■ **EXTRACT**:

════

Subject Re: [Firebird-Architect] RFC: RDB$COUNT
Author = m. Th =
Ann W. Harrison wrote:
>> The main problem AFAIK is the optimizer which must know the cardinality
>> of each relation/table which must be joined and, also, the indexes must
>> have their selectivity updated (this is the ideal case).
> Actually, the optimizer gets a good estimate of the size of a table
> by reading the pointer pages to get the total number of data pages.
> The result is not precise - a data page may be mostly empty or full
> of back versions of records and records are compressed for storage.
> However the inaccuracies tend to cancel or reflect the actual cost
> that the optimizer needs, since it's trying to minimize the number
> of page reads - a page read costs the same whether there's on
> record on the page or one hundred.

════

■ **THE TASK**: According to the thread on RDB$COUNT, what does the optimizer read to get the total number of data pages?

■ **SOURCE MATERIAL**:
════

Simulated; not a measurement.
{"formula": "Y3Ag4MnS8", "space_group": "C2/m", "property": "Bader charges", "method": {"name": "r²SCAN, with Bader's analysis of the density", "program": "our DFT code", "known_error": "In our tests on over 100 crystals, our DFT code's and VASP's mean charges of an element differed by 0.01 e in the median, and by about 0.3 e at most, in perchlorates, where our DFT code's match a calculation with all the electrons."}, "notes": ["Sites are numbered by element in the order of the structure's list, and are given only where an element's atoms differ by 0.05 e or more.", "A Bader charge is not an oxidation state: in a salt it's usually smaller, and in an alloy it also counts how the atoms share the space.", "Our own script averages the atoms' charges, and gives any maximum of the density on a bond between two like atoms of a non-metal or metalloid to those atoms.", "The remaining notes are on the crystal's structure and ground state.", "r²SCAN can choose the wrong magnetic order, or give one to a crystal that really has none."], "caution": "The crystal's structure or ground state is in some doubt; see the notes after the results.", "structure": {"cell": {"a": 13.088, "b": 7.788, "c": 7.978, "beta": 124.53}, "sites": [["Ag", "2a", 0, 0, 0], ["Ag", "2b", 0, 0.5, 0], ["Ag", "4f", 0.25, 0.25, 0.5], ["Y", "2c", 0, 0, 0.5], ["Y", "4e", 0.25, 0.25, 0], ["Mn", "2d", 0, 0.5, 0.5], ["S", "4i", 0.2269, 0, 0.2166], ["S", "4i", 0.2509, 0, 0.763], ["S", "8j", 0.0028, 0.2804, 0.2898]], "relaxed_in": "r²SCAN", "starting_structure": "a calculated one from the Alexandria database"}, "values": {"mean_charges_e": {"Ag": 0.49, "Y": 2.03, "Mn": 1.33, "S": -1.17}, "charges_of_unlike_sites_e": {"Ag1": 0.41, "Ag2": 0.51, "Ag3": 0.51, "S1": -1.15, "S2": -1.26, "S3": -1.14}, "mean_basin_volumes_Å3": {"Ag": 19.4, "Y": 14.3, "Mn": 11.4, "S": 25.4}}, "ground_state": {"method": "r²SCAN", "program": "our DFT code", "energy_above_hull_meV_per_atom": 55, "magnetic_order": "ferromagnetic"}, "notes_on_the_results": {"notes": ["The remaining notes are on the crystal's structure and ground state.", "The gap depends on the magnetic order: on the k-points of the final runs in r²SCAN, an order with opposed spins at +7.3 meV per Mn has a gap about 0.4 eV wider than the given order's.", "Calculated moments can open a gap as narrow as this crystal's in one that is really a metal, as r²SCAN's do in TaSe₂, though a real gap may also be wider."]}, "run_times": {"this_property": ["Our DFT code, r²SCAN single point with Bader charges (16 atoms, 144 k-points, spin-polarised): 47 s on 16 vCPUs (AMD EPYC)."]}}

════

■ **WORKED SOLUTION**: The pointer pages.